Excerpted passage:
▼

IN THE HIGH COURT OF FIJI
AT SUVA
CRIMINAL JURISDICTION


CR. CASE NO. HAC0004 OF 2002


BETWEEN:


STATE


-v-


ISIMELI DRODROVEIVALI


Mr. B. Solanki - for the State
Mr. R. Matebalavu - for the Accused


TRIAL – RULING ON ADMISSIBILITY


On the original information the accused was charged with 44 counts of larceny by servant contrary to section 274(a)(i) of the Penal Code. At trial those 44 counts were reduced to 8. The accused was arraigned and pleaded not guilty.
Mr. Solanki for the State opened and informed the court that he intended to proceed and prove these charges by reference to 8 sets of documents. These were bank cheques and associated vouchers said to have been used by the accused to steal money from his employer. The first witness was called and led in evidence to a point where he would have enabled production of the first in the series of 8 exhibits. Objection was taken. The defence asked that a point of law be decided on the admissibility of these documents. They were not the originals. They were not carbon copies. They were not photocopies of the original. It became common ground that they were a second copy of a copy of the original. The originals had been stolen. The certified copies of the originals had been lost. I accordingly proceeded to hear evidence on this preliminary issue as a matter of law in the absence of the assessors.
EVIDENCE
The first crown witness Mr. Birendra Singh formerly an officer of NBF Asset Management Bank, was working at the bank at the same time as the accused. The witness assisted the police with a fraud enquiry by gathering together various bank documents. In this regard he obtained a series of bank cheques, credit vouchers and debit vouchers relating to certain transactions undertaken by the accused.
Mr. Singh knew that these documents were given to Detective Constable Chand to photocopy.
The originals and the photocopies were brought back to Mr. Singh to certify. After completing that task Mr. Singh gave the documents back to Detective Chand to pass them on to his Sgt.
Mr. Singh was shown each of the documents and they were marked for intended production (exhibits 1 A&B through to exhibits 8 A&B).
In respect of each document the witness confirmed he had seen the documents in the bank and that his identification mark, a signature, was on each document under the words certified copy.
The witness confirmed in cross-examination that after the photocopies and certifications were made he did not see the documents again until much later. He tempered his original evidence by conceding that the documents resembled the original but he accepted he did not know that the documents shown to him were photocopies of photocopies taken in the bank. In addition the witness conceded that he could not confirm the resemblance of the documents for another reason. The A4 copies shown to him that he certified were on a perfect and unaltered piece of A4 paper. The purported exhibit in every case had two holes punched through it. Accordingly the physical appearance of the document was not the same as the document he saw when the photocopy of the original was taken and he put a certification stamp on it.
The next witness called by the Prosecution, Actg. Detective Sgt. Mukesh Chand was assigned to this particular investigation when he was a Detective Constable.
He was under the direct supervision of Sgt. Ravin and carried out any task designated to him by the Sgt. to assist him in the inquiry. He confirmed that Sgt. Ravin gave him a folio of documents at the bank containing original debit vouchers, bank cheques and credit vouchers. He was to make photocopies of the documents. He did this manually on a photocopier in the bank premises. Having copied the 35 sets he gave them back to the previous witness for certification. Certification was completed in his presence but there was no evidence from the witness that he participated in the process of comparison between the original and the photocopy.

▲

Work to be completed:
Use the court ruling on admissibility to answer these questions.
1. To how many counts were the original 44 reduced at trial?
2. What did the purported exhibit have punched through it in every case?
3. Under whose direct supervision was Mukesh Chand?

Supplied data:
▼

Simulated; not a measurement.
{"series": "P in place of Cu at the grain boundaries of CuAl2 (θ phase)", "what_changes": "the boundary", "about": "These values are gathered from the members' own records, and the series may have further members that aren't given here. A pair of members is compared in the methods that have both. The methods disagree on it if two put it in opposite orders, each by more than any stated margin, and it's otherwise too close to tell if one is within that margin. Signs are counted likewise. A percentage is null where the mean size is within the margin. Agreement between methods doesn't show that they're right.", "quantities": [{"quantity": "segregation energy, in eV: the guest's lowest form at the boundary less its lowest in the bulk, so negative where it's bound", "methods_and_checks": ["r²SCAN relaxations, from a learned potential's search, with the other methods as single points on those structures, scaled to their own lattices. They're at 0 K, with one guest in a small periodic cell. A guest is kept to its named sort of site, in the bulk too, though it may prefer another. In our tests on 6 cases in conducting compounds, twice the area moved the lowest segregation energy by 0.03 eV on average (3% of the mean size, and at most 0.05 eV), and the change in the work of separation by 0.02 eV on average (2% of the mean size, and at most 0.03 eV). Harder searches on other potentials found a form over 0.05 eV lower, in the bulk or at the boundary, in 1 of 20 random cases, and on the faces in 1 of 20. The wider cells were of NiAl, RuAl and TiN, the searches were in those, ZrN and TaN, and neither had a silicide or an antisite. Too few measurements could be compared to pass or fail our segregation energies in conducting compounds. Against the only one, a loosely measured free energy in NiAl, r²SCAN bound the guest too strongly, by 438% of the measured size."], "members": [{"member": "(101)[010] symmetric tilt boundary", "r²SCAN": -0.01, "PBEsol": 0.23, "RPBE": 0.04}, {"member": "(112)[1-10] symmetric tilt boundary", "r²SCAN": -0.15, "PBEsol": -0.06, "RPBE": -0.11}, {"member": "Σ5 (310)[001] symmetric tilt boundary", "r²SCAN": -0.46, "PBEsol": -0.33, "RPBE": -0.41}, {"member": "(211) twin boundary", "r²SCAN": -0.21, "PBEsol": -0.2, "RPBE": -0.21}, {"member": "metastable form of the Σ5 (310)[001] symmetric tilt boundary", "r²SCAN": -0.88, "PBEsol": -0.4, "RPBE": -0.63}], "agreement": {"margin": 0.05, "all methods": {"on_each_member's_sign": {"agree": 4, "disagree": 0, "too_close_to_tell": 1}, "on_each_pair's_order": {"agree": 10, "disagree": 0}}, "PBEsol against r²SCAN": {"on_each_member's_sign": {"agree": 4, "disagree": 0, "too_close_to_tell": 1}, "on_each_pair's_order": {"agree": 10, "disagree": 0}, "mean_difference": 0.19, "mean_absolute_difference_as_percent_of_the_mean_size": 55.6, "mean_absolute_difference_in_changes_between_members_as_percent_of_their_mean_size": 53.2}, "RPBE against r²SCAN": {"on_each_member's_sign": {"agree": 4, "disagree": 0, "too_close_to_tell": 1}, "on_each_pair's_order": {"agree": 10, "disagree": 0}, "mean_difference": 0.078, "mean_absolute_difference_as_percent_of_the_mean_size": 22.8, "mean_absolute_difference_in_changes_between_members_as_percent_of_their_mean_size": 24.9}}}, {"quantity": "change in the ideal work of separation, in eV for each guest, when the boundary is parted into two free faces, with the guest in its lowest form on or just under either face", "methods_and_checks": ["r²SCAN relaxations, from a learned potential's search, with the other methods as single points on those structures, scaled to their own lattices. They're at 0 K, with one guest in a small periodic cell. A guest is kept to its named sort of site, in the bulk too, though it may prefer another. In our tests on 6 cases in conducting compounds, twice the area moved the lowest segregation energy by 0.03 eV on average (3% of the mean size, and at most 0.05 eV), and the change in the work of separation by 0.02 eV on average (2% of the mean size, and at most 0.03 eV). Harder searches on other potentials found a form over 0.05 eV lower, in the bulk or at the boundary, in 1 of 20 random cases, and on the faces in 1 of 20. The wider cells were of NiAl, RuAl and TiN, the searches were in those, ZrN and TaN, and neither had a silicide or an antisite. Too few measurements could be compared to pass or fail our changes to cohesion in conducting compounds. r²SCAN had the right sign for 0 of 2 guests that mechanical tests find to strengthen NiAl's boundaries, or for 2 of 2 with the guest left where the cut finds it. No other compound was checked."], "members": [{"member": "(101)[010] symmetric tilt boundary", "r²SCAN": -0.98, "PBEsol": -1.02, "RPBE": -0.86}, {"member": "(112)[1-10] symmetric tilt boundary", "note": "In r²SCAN the parted cell without a guest has another form that is 0.13 J/m² lower, or 6% of the clean work of separation. So its faces are metastable, and the value of a guest that disturbs them is unsure by up to about 0.7 eV.", "r²SCAN": -1.58, "PBEsol": -1.48, "RPBE": -1.33}, {"member": "Σ5 (310)[001] symmetric tilt boundary", "r²SCAN": -0.95, "PBEsol": -0.9, "RPBE": -0.73}, {"member": "(211) twin boundary", "r²SCAN": -1.47, "PBEsol": -1.26, "RPBE": -1.18}, {"member": "metastable form of the Σ5 (310)[001] symmetric tilt boundary", "r²SCAN": -0.53, "PBEsol": -0.85, "RPBE": -0.53}], "agreement": {"margin": 0.05, "all methods": {"on_each_member's_sign": {"agree": 5, "disagree": 0}, "on_each_pair's_order": {"agree": 8, "disagree": 0, "too_close_to_tell": 2}}, "PBEsol against r²SCAN": {"on_each_member's_sign": {"agree": 5, "disagree": 0}, "on_each_pair's_order": {"agree": 8, "disagree": 0, "too_close_to_tell": 2}, "mean_difference": 0.0, "mean_absolute_difference_as_percent_of_the_mean_size": 13.1, "mean_absolute_difference_in_changes_between_members_as_percent_of_their_mean_size": 45.8}, "RPBE against r²SCAN": {"on_each_member's_sign": {"agree": 5, "disagree": 0}, "on_each_pair's_order": {"agree": 9, "disagree": 0, "too_close_to_tell": 1}, "mean_difference": 0.176, "mean_absolute_difference_as_percent_of_the_mean_size": 16.0, "mean_absolute_difference_in_changes_between_members_as_percent_of_their_mean_size": 27.1}}}]}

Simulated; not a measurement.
{"formula": "Ag3CrO4F", "space_group": "P-43m", "property": "phonon spectrum", "method": {"name": "harmonic phonons by finite displacements in r²SCAN", "program": "The DFT code for the forces and phonopy 4.13 for the interpolation, with our own scripts for the force constants and sums", "known_error": "In our tests of r²SCAN on insulators without moments, the highest optical frequency at Γ, without any longitudinal shift, was typically 1.3% from the measured one (91 crystals) and the entropy at 298 K 1.2% (62), with nine in ten within about 6 and 4%, but one soft polar mode was 30% too low."}, "notes": ["The force constants are from frozen waves at 5 distinct wavevectors, on a superlattice that is at least 14 Å across.", "The LO–TO splitting is from Born charges and ε∞ found by perturbation theory with r²SCAN.", "The optical frequencies at Γ are without the shift of the longitudinal modes.", "The sums over the modes are given whether or not the crystal survives to each temperature, and leave out anharmonicity and thermal expansion.", "An instability between the calculated wavevectors could be missed, as could a weak one to a uniform strain.", "The Debye temperature is that of a Debye spectrum with the same mean frequency, and can lie far from the usual one, which rests on the sound waves.", "Wavevectors q are in the reciprocal axes of the conventional cell.", "The remaining notes are on the crystal's structure and ground state.", "The gap in r²SCAN is typically 20 to 30% too narrow, by our tests."], "caution": "Some of these results are doubtful; see the notes after them.", "values": {"has_imaginary_modes": false, "highest_frequency_cm-1": 922, "optical_frequencies_at_gamma_cm-1": [33, 33, 33, 68, 68, 68, 128, 128, 128, 179, 179, 179, 199, 199, 199, 354, 354, 367, 367, 367, 855, 865, 865, 865], "highest_longitudinal_frequency_at_gamma_cm-1": 919, "frequencies_at_zone_boundary_cm-1": {"X": [22, 22, 50, 50, 67, 71, 71, 81, 81, 86, 89, 146, 161, 161, 177, 208, 218, 218, 354, 355, 363, 375, 375, 851, 861, 861, 922], "R": [22, 22, 22, 49, 49, 49, 65, 65, 119, 160, 160, 160, 162, 162, 162, 177, 177, 177, 327, 327, 389, 389, 389, 848, 881, 881, 881], "M": [26, 26, 35, 56, 62, 73, 73, 89, 89, 93, 95, 102, 132, 164, 164, 204, 229, 229, 342, 345, 376, 376, 383, 849, 873, 889, 889]}, "dispersion_cm-1": {"(ζ, 0, 0)": {"ζ = 0": [0, 0, 0, 33, 33, 33, 68, 68, 68, 128, 128, 152, 179, 179, 179, 199, 199, 220, 354, 354, 367, 367, 369, 855, 865, 865, 919], "ζ = 1/4*": [7, 7, 36, 36, 53, 57, 68, 68, 80, 114, 114, 150, 163, 163, 178, 213, 213, 214, 353, 354, 366, 371, 371, 853, 863, 863, 921], "ζ = 1/2": [22, 22, 50, 50, 67, 71, 71, 81, 81, 86, 89, 146, 161, 161, 177, 208, 218, 218, 354, 355, 363, 375, 375, 851, 861, 861, 922]}, "(ζ, ζ, 0)": {"ζ = 0": [0, 0, 0, 33, 33, 33, 68, 68, 68, 128, 128, 152, 179, 179, 179, 199, 199, 220, 354, 354, 367, 367, 369, 855, 865, 865, 919], "ζ = 1/4*": [14, 35, 38, 43, 51, 72, 73, 77, 87, 107, 119, 126, 135, 166, 172, 212, 217, 223, 350, 351, 371, 371, 376, 851, 865, 877, 909], "ζ = 1/2": [26, 26, 35, 56, 62, 73, 73, 89, 89, 93, 95, 102, 132, 164, 164, 204, 229, 229, 342, 345, 376, 376, 383, 849, 873, 889, 889]}, "(ζ, ζ, ζ)": {"ζ = 0": [0, 0, 0, 33, 33, 33, 68, 68, 68, 128, 128, 152, 179, 179, 179, 199, 199, 220, 354, 354, 367, 367, 369, 855, 865, 865, 919], "ζ = 1/4": [20, 20, 28, 58, 58, 74, 74, 81, 97, 106, 106, 114, 159, 159, 170, 208, 208, 222, 346, 346, 375, 377, 377, 850, 874, 874, 903], "ζ = 1/2": [22, 22, 22, 49, 49, 49, 65, 65, 119, 160, 160, 160, 162, 162, 162, 177, 177, 177, 327, 327, 389, 389, 389, 848, 881, 881, 881]}}, "density_of_states": {"bin_width_cm-1": 50, "percent_of_modes": [13, 21, 12, 10, 10, 0, 5, 14, 0, 0, 0, 0, 0, 0, 0, 0, 2, 11, 2]}, "mean_frequency_cm-1": 270, "mean_frequency_by_element_cm-1": {"Ag": 69, "Cr": 423, "O": 402, "F": 189}, "debye_temperature_of_the_mean_frequency_K": 517, "widest_gap_cm-1": 459, "branch_groups": [{"branches": 18, "range_cm-1": [0, 229], "kinetic_energy_percent": {"Ag": 50, "O": 26, "F": 16}}, {"branches": 2, "range_cm-1": [327, 355], "kinetic_energy_percent": {"O": 99}}, {"branches": 3, "range_cm-1": [363, 389], "kinetic_energy_percent": {"O": 78, "Cr": 21}}, {"branches": 1, "range_cm-1": [848, 855], "kinetic_energy_percent": {"O": 100}}, {"branches": 3, "range_cm-1": [861, 922], "kinetic_energy_percent": {"O": 67, "Cr": 32}}], "zero_point_energy_meV_per_atom": 50.2, "vibrational_free_energy_meV_per_atom": {"50 K": 49, "100 K": 43, "200 K": 21, "298 K": -10, "600 K": -143, "1000 K": -375}, "vibrational_entropy_J_per_K_mol_atoms": {"50 K": 7.0, "100 K": 14.9, "200 K": 26.2, "298 K": 34.0, "600 K": 49.5, "1000 K": 61.8}, "isochoric_heat_capacity_J_per_K_mol_atoms": {"50 K": 8.7, "100 K": 13.9, "200 K": 18.5, "298 K": 20.7, "600 K": 23.4, "1000 K": 24.3}, "isochoric_specific_heat_at_298_K_J_per_g_K": 0.407, "mean_on_site_force_constant_N_per_m": {"Ag": 41, "Cr": 892, "O": 233, "F": 45}, "rms_displacement_along_one_axis_at_298_K_Å": null, "rms_displacement_along_one_axis_at_0_K_Å": null}, "structure": {"cell": {"a": 5.033}, "sites": [["Ag", "3c", 0, 0.5, 0.5], ["Cr", "1a", 0, 0, 0], ["O", "4e", 0.1896, 0.1896, 0.1896], ["F", "1b", 0.5, 0.5, 0.5]], "relaxed_in": "r²SCAN", "starting_structure": "a calculated one, made by putting other elements into a structure from the Materials Project or the Crystallography Open Database and relaxing it with the learned potential PET-OMat"}, "ground_state": {"method": "r²SCAN", "program": "dft", "energy_above_hull_meV_per_atom": 12, "magnetic_order": "none"}, "notes_on_the_results": {"notes": ["No mode is imaginary at the wavevectors that were calculated. Between them the interpolation dips to 6i cm⁻¹ in a few modes, which is probably its own error. Calculated directly at q = (1/6, 0, 0), where it gave 6i, the lowest mode is 12 cm⁻¹.", "The zone's boundary is listed only where a wave doubles the cell. The softest mode there has 78% of its kinetic energy on Ag and 13% on O, and moves the atoms mostly across the wavevector. Ag moves furthest.", "The displacements are unsettled and may be far off, and the sums at 50 to 200 K are less sure than the rest, since they rest on the longest waves, which the interpolation makes too soft.", "The dispersion's lines are in the reciprocal axes of the conventional cell, and run from Γ up to the wave that doubles the primitive cell. A point with * is interpolated, which is least sure for the lowest branches, and can make a real mode imaginary. At ζ = 0 the longitudinal modes have their shift for that direction. Here the interpolation may well make the lowest modes too soft."]}, "run_times": {"this_property": ["r²SCAN single point, 8 runs (9 atoms): from 7 s (6×6×6 k-mesh) to 32 s (256 k-points) on 4 vCPUs (AMD EPYC), summing to 3.3 min.", "r²SCAN single point, 22 runs: from 17 s (18 atoms, 128 k-points) to 76 s (54 atoms, 36 k-points) on 16 vCPUs (AMD EPYC), summing to 13 min.", "r²SCAN DFPT permittivity and Born charges with their ground state (9 atoms, 108 k-points, further k-points of its own for the field's response): 32 s on 4 vCPUs (AMD EPYC).", "phonopy, phonon spectrum and thermal properties from given force constants (9 atoms): 2 s on 4 vCPUs (AMD EPYC).", "phonopy, phonon density of states from given force constants (9 atoms): 2 s on 4 vCPUs (AMD EPYC).", "phonopy, phonon dispersion from given force constants (9 atoms): 2 s on 4 vCPUs (AMD EPYC).", "Together these used 3.7 vCPU-hours."]}}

▲

Answer to this task:
1. 8 counts.
2. Two holes.
3. Sgt. Ravin's.